The first quarter US GDP growth figure at 5.8% came as a pleasant surprise. Government spending on defense, consumer demand and reduction in inventories were the propellers for the growth. But business investment is yet to recover.

A fall out of the easing of the economic situation in the US has been that almost all the software companies in the recent past have indicated increased client interest. Also, in the tough times the US companies have found the proposition of offshore software development to be extremely attractive. Thus, it will not be very surprising to see that the software companies reporting strong growth figures in the near future. While, the markets and the software companies themselves are expecting to witness the buoyancy post 1HFY02, the improvement in all possibility might occur earlier.

Another trigger for the technology stocks could be the 'IT enabled services' boom. Most of the top rung software companies like Infosys, HCL (HCLL.BO, news) Technologies, Wipro (WIPRd.BO, news) and Satyam that are a part of the indices have announced plans of foraying into the IT and BPO outsourcing markets. Considering the fact that these companies have a well-established client base, steep growth from the new ventures could is a likely possibility. Mphasis BFL has for the fiscal FY02 reported a 359% growth in the revenues of its call centre subsidiary, MsourcE.

While the situation in the external environment is improving, the Indian economy is not sending out positive signals. The situation in Gujarat and its political fall out is hurting the flow of money into equities. The net FII investment for the first four months is down by 71%. The total activity (sales and purchases) in the first four months has declined by 15%. The Sensex and the Nifty are lower than levels seen about a year ago.

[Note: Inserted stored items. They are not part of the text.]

compound  space group  system  theory  remark  result
Co4 Pt1 Zn4  Cm  -  DFT-LDA  -  density of states N(E) averaged over approximately E_F ± 0.4 eV 1.058 states/eV per atom; DOS spin polarization near E_F -62.85 %; largest atomic spin magnetic moment 1.330 μB
HfNb2Ti3C6  C2/m  -  HSE  -  density of states N(E) averaged over approximately E_F ± 0.4 eV 0.217 states/eV per atom
Ge1 Ti1 V1  I4/mmm  neutral interstitial N (N_i), 30-atom cell  HISS  -  density of states N(E) averaged over approximately E_F ± 0.4 eV 0.354 states/eV per atom
Ga1 Sb1 Se2 Te1  P3m1  -  r2SCAN-L  -  density of states N(E) averaged over approximately E_F ± 0.4 eV 0.151 states/eV per atom
Hf4FePt  P4/mcc  Os substituting for Fe, 1 in 4  TM  -  density of states N(E) averaged over approximately E_F ± 0.4 eV 1.035 states/eV per atom
Ge1 La8 S3 Se4  R-3m  neutral Se vacancy (V_Se) (site 1 of 2), 32-atom cell  GGA-PBEsol  -  density of states N(E) averaged over approximately E_F ± 0.4 eV 0.564 states/eV per atom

Also the industrial sector has been ailing for quite sometime now. While the manufacturing sector has recorded a growth of 2.7%, between April to February, 2002. The slowdown is evident from the fact that the growth in the corresponding period last fiscal was a significant 5.7%. The use-based index of industrial production for capital goods has shown a 4.2% decline during April to February 2002. During the same period in the previous fiscal IIP for capital goods actually grew by 2.1%. Banks too have been talking about low credit off take, inspite of a soft interest rate environment. Thus, the investments in the industrial sector is another a cause for concern.

The 6.0% to 6.5% growth expected for FY03 is expected to largely stem from the agricultural sector. This again will likely depend on the monsoon during the year. Thus, the performance on the bourses now depends either on the rain Gods or the business investments in the US economy picking up.